What is 'Inventory Management'
Inventory management is the practice overseeing and controlling of the ordering, storage and use of components that a company uses in the production of the items it sells. Inventory management is also the practice of overseeing and controlling of quantities of finished products for sale. A business's inventory is one of its major assets and represents an investment that is tied up until the item sells.
BREAKING DOWN 'Inventory Management'Businesses incur costs to store, track and insure inventory. Inventories that are mismanaged can create significant financial problems for a business, whether the mismanagement results in an inventory glut or an inventory shortage.

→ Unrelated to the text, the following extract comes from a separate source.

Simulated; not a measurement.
{"formula": "NaNi4(CO3)3(OH)3·3H2O", "space_group": "P6_3", "property": "magnetic ordering temperature, exchange couplings and magnons", "method": {"name": "r²SCAN+U+rVV10 (U = 2.4 eV on Ni) fit to collinear orders' energies, with a classical Monte Carlo", "program": "The DFT code and UppASD 6.0.2", "known_error": "On oxides and fluorides with a U it was mostly too low, and came within a quarter of the measured ordering temperature for 7 of 9 in our first test but only 1 of 11 in a second, where it gave 0.1 to 2 times the measured one, and it was far too high for a ferromagnetic iodide."}, "notes": ["These values belong to the calculated collinear order, which may well not be the real one, and another order would have others.", "The couplings are from the energies of collinear orders, with the relaxed crystal held. 12 runs were made, in cells of up to 128 atoms. The k-meshes have 12 to 36 points.", "The model leaves out anisotropy, which can hold a collinear order against a small gain.", "The Curie–Weiss temperature is much rougher than an ordering temperature, and can have the wrong sign where couplings compete.", "A coupling's neighbours are the number of such pairs that an atom of its first site has, on average.", "With the same couplings, quantum spins S would have mean-field and Curie–Weiss temperatures (S + 1)/S times as large as these classical ones.", "With a U the couplings and magnons may still be too strong. Classical spins order too low, which can hide that in the temperature.", "An element's sites are numbered as they come in the structure.", "The remaining notes are on the crystal's structure and ground state.", "In our tests on oxides of divalent Mn or Ni, the gap in r²SCAN with a U was mostly too narrow, by up to 1.8 eV.", "r²SCAN+U+rVV10 can choose the wrong magnetic order, or give one to a crystal that really has none."], "values": {"neel_temperature_K": null, "mean_field_temperature_K": null, "curie_weiss_temperature_K": -27, "model_keeps_the_order": false, "magnon_bandwidth_meV": null, "mean_spins_with_what_they_induce_μB": {"Ni1": 2.0, "Ni2": 2.0}, "chief_couplings": [{"pair": "Ni1–Ni2", "distance_Å": 3.02, "neighbours": 3, "spins": "parallel", "J_meV": 1.68}, {"pair": "Ni1–Ni2", "distance_Å": 3.8, "neighbours": 3, "spins": "opposed", "J_meV": -6.19}, {"pair": "Ni1–Ni2", "distance_Å": 4.76, "neighbours": 3, "spins": "opposed", "J_meV": 0.3}, {"pair": "Ni2–Ni2", "distance_Å": 3.04, "neighbours": 2, "spins": "opposed", "J_meV": 2.04}, {"pair": "Ni2–Ni2", "distance_Å": 5.1, "neighbours": 2, "spins": "parallel", "J_meV": 0.05}, {"pair": "Ni2–Ni2", "distance_Å": 5.18, "neighbours": 2, "spins": "parallel", "J_meV": 0.07}, {"pair": "Ni2–Ni2", "distance_Å": 5.84, "neighbours": 2, "spins": "opposed", "J_meV": -2.59}]}, "structure": {"cell": {"a": 10.271, "c": 6.052}, "sites": [["Na", "2a", 0, 0, -0.0029], ["Ni", "2b", "1/3", "2/3", 0.2364], ["Ni", "6c", 0.0024, 0.4878, 0.1247], ["H", "6c", 0.0283, 0.2396, 0.2193], ["H", "6c", 0.083, 0.8048, 0.2434], ["H", "6c", 0.1628, 0.4437, 0.4415], ["C", "6c", 0.2175, 0.7816, 0.8669], ["O", "6c", 0.086, 0.4217, 0.8662], ["O", "6c", 0.0923, 0.1965, 0.2492], ["O", "6c", 0.139, 0.5187, 0.3892], ["O", "6c", 0.1369, 0.7343, 0.6934], ["O", "6c", 0.1823, 0.702, 0.0453]], "relaxed_in": "r²SCAN+U+rVV10 (U = 2.4 eV on Ni)", "starting_structure": "a measured one from the Crystallography Open Database"}, "ground_state": {"method": "r²SCAN+U+rVV10", "program": "dft", "energy_above_hull_meV_per_atom": 6, "magnetic_order": "antiferromagnetic"}, "notes_on_the_results": {"notes": ["They are fitted to E = −Σ J e·e over pairs of unit vectors, so a positive J favours parallel spins. There are 7 couplings, out to 5.8 Å, which take in those of longer bonds. The fit has no separate term for one bond within that reach, at 5.84 Å, so its coupling is either missing or taken in by others. The fit misses the energies by 0.01 meV per spin, where those energies span 11 meV per spin.", "All of one atom's couplings add up to: Ni1 +22.7, Ni2 +8.90 meV. In such a sum each counts as positive where it favours this order. In the model, parallel spins lie 9.7 meV per spin above this order, with the structure held.", "Cooled in UppASD, the model ends in a spiral or canted state, 0.11 meV per spin below this order. That gain is 1.8% of the cooled state's energy. In that state the Ni2–Ni2 pairs at 3.04 Å that are opposed in this order have a mean cosine of −0.07, and the Ni1–Ni2 pairs at 3.80 Å that are opposed in this order have a mean cosine of −0.85.", "In a classical Monte Carlo (UppASD) the cooled state orders at 12 K, against 53 K in mean field. Since that state isn't the collinear order that was calculated, neither of its temperatures is given as a value."]}, "run_times": {"this_property": ["r²SCAN+U+rVV10 single point, 12 runs (spin-polarised): from 25 s (64 atoms, 36 k-points) to 54 s (128 atoms, 12 k-points) on 16 vCPUs (AMD EPYC), summing to 8.3 min.", "UppASD, classical Heisenberg Monte Carlo temperature scan with the model's ground state (8 spins and 42 couplings per cell, supercells of some thousands of spins): 58 s on 16 vCPUs (AMD EPYC).", "Together these used 2.5 vCPU-hours."]}}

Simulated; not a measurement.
{"formula": "Ba3Au2", "space_group": "P-3m1", "property": "orbital make-up of the electronic states", "method": {"name": "r²SCAN, with Löwdin's projections of the states", "program": "our DFT code", "known_error": "In our tests on 61 crystals, our DFT code and VASP agreed within 0.05 eV on a centre and 1 point on a share nine times in ten, but another choice of orbitals often changes a share by 10 to 60% of itself, and typically moves a centre by 0.1 eV, or by 0.3 for an early metal's d and 0.7 for a metal's p."}, "notes": ["Our DFT code projects the states on free atoms' orbitals, made orthogonal by Löwdin's method, and our own script averages over energy, so counts and shares are approximate.", "A shell's centre is the mean energy of the middle 80% of its filled states, over all its element's atoms, and its marks are the means around their 10% and 90% points. Its count includes its share of the bonds, so a formally empty shell has one too.", "Energies are from the Fermi level, and states are counted down to −12 eV, or −17 for Ba 5p. A shell may have gaps between its marks, so its centre is a mean and needn't be a level. Weight in a distant band can pull a mark far out, and the centre too.", "Densities of states are of both spins, and are converged to about 5%, except beside narrow peaks and in dips. Those at the Fermi level are averaged over about 0.1 eV, so beside a steep edge they take in its tail.", "The rest of the states lies in shells that aren't named, such as most elements' outer s, or in no orbital, as between the atoms. Most metals' empty p shells aren't projected on, so their neighbours' counts and shares take in part of that weight.", "The empty d shell of Ba is projected on for the shares, and not for the counts.", "The d shell of Ba is wide enough to take in part of the neighbours' states, so its weight at the Fermi level can be too high.", "These states are calculated without spin–orbit coupling, which would split Au 5d and Ba 5p."], "caution": "The crystal's structure or ground state is in some doubt; see the notes after the results.", "structure": {"cell": {"a": 5.618, "c": 6.914}, "sites": [["Ba", "1a", 0, 0, 0], ["Ba", "2d", "1/3", "2/3", 0.3244], ["Au", "2d", "1/3", "2/3", 0.8171]], "relaxed_in": "r²SCAN", "starting_structure": "a calculated one from the Alexandria database"}, "values": {"filled_shells": {"Ba 5p": {"electrons_per_atom": 6.0, "centre_eV": -14.53, "lower_mark_eV": -14.9, "upper_mark_eV": -14.2}, "Au 5d": {"electrons_per_atom": 9.8, "centre_eV": -4.68, "lower_mark_eV": -4.9, "upper_mark_eV": -4.4}}, "states_at_the_fermi_level_per_eV_per_atom": 0.64, "mean_states_per_eV_per_atom_in_ranges_from_the_fermi_level": {"−1.5 to 0 eV": 0.53, "−0.3 to 0 eV": 0.61, "0 to 0.3 eV": 0.8, "0 to 1.5 eV": 1.12}, "shares_at_the_fermi_level_percent": {"Ba 5d": 70, "Au 5d": 2, "the rest": 28}, "states_at_the_fermi_level_per_eV_per_atom_of_its_element": {"Ba 5d": 0.74, "Au 5d": 0.03}}, "ground_state": {"method": "r²SCAN", "program": "our DFT code", "energy_above_hull_meV_per_atom": 13, "magnetic_order": "none"}, "notes_on_the_results": {"notes": ["Within 1.5 eV of the Fermi level the density of states, per eV and atom and averaged over about 0.1 eV, is highest (1.74) at +1.10 eV. Unaveraged, it is under 0.002, as in a gap or a very light band, from about −3.58 to −1.38 eV.", "The remaining notes are on the crystal's structure and ground state.", "The crystal lies 13 meV per atom above another structure of this formula, one from the Materials Project in space group R-3."]}, "run_times": {"this_property": ["Our DFT code, r²SCAN single point with density of states, 2 runs (5 atoms, 245 k-points, 1,960-point k-mesh for the density of states): 48 to 86 s each on 4 vCPUs (Intel Xeon).", "Of these, the runs added for the analysis of the shells (methods run: r²SCAN) used 3.2 vCPU-minutes.", "Of these, the runs added for the analysis of the Fermi level (methods run: r²SCAN) used 5.7 vCPU-minutes.", "A calculation may also rest on runs that weren't added for it."]}}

Successful inventory management involves creating a purchasing plan to ensure that items are available when they are needed — but that neither too much nor too little is purchased — and keeping track of existing inventory and its use. Two common inventory-management strategies are the just-in-time (JIT) method, where companies plan to receive items as they are needed rather than maintaining high inventory levels, and materials requirement planning (MRP), which schedules material deliveries based on sales forecasts.
Balancing the JIT Method
Companies can save significant amounts of money and reduce waste by using a JIT inventory management system. JIT means that manufacturers and retailers keep only what they need to produce and sell products in inventory, which reduces storage and insurance costs, as well as the cost of liquidating or discarding unused, unwanted inventory. To balance this style of inventory management, manufacturers and retailers must work together to monitor the availability of resources on the manufacturer’s end and consumer demand on the retailer’s. Otherwise, JIT inventory management can be risky. For example, a furniture retailer keeps no more than four mahogany dining room chairs in stock. The retailer displays the chairs in its showroom; no additional chairs are stored in the backroom. A manufacturer orders no more than the amount of mahogany needed from its source to produce those four chairs. During the retailer’s peak season when customers special order 24 chairs, the manufacturer acquires the exact amount of mahogany needed to manufacture and ship 24 chairs. If the manufacturer cannot acquire the mahogany it needs from its source, however, the retailer runs the risk of not being able to fill the customers' special orders. For both the manufacturer and retailer, being out of stock results in lost revenue and diminished reputation.
Balancing the MRP Method
The MRP inventory management method is sales-forecast defendant. This means that manufacturers must have accurate sales records to enable accurate planning of inventory needs and to communicate those needs with materials suppliers in a timely manner. For example, a ski manufacturer using an MRP inventory system might ensure that materials such as plastic, fiberglass, wood and aluminum are in stock based on forecasted orders. Inability to accurately forecast sales and plan inventory acquisitions results in a manufacturer's inability to fulfill orders.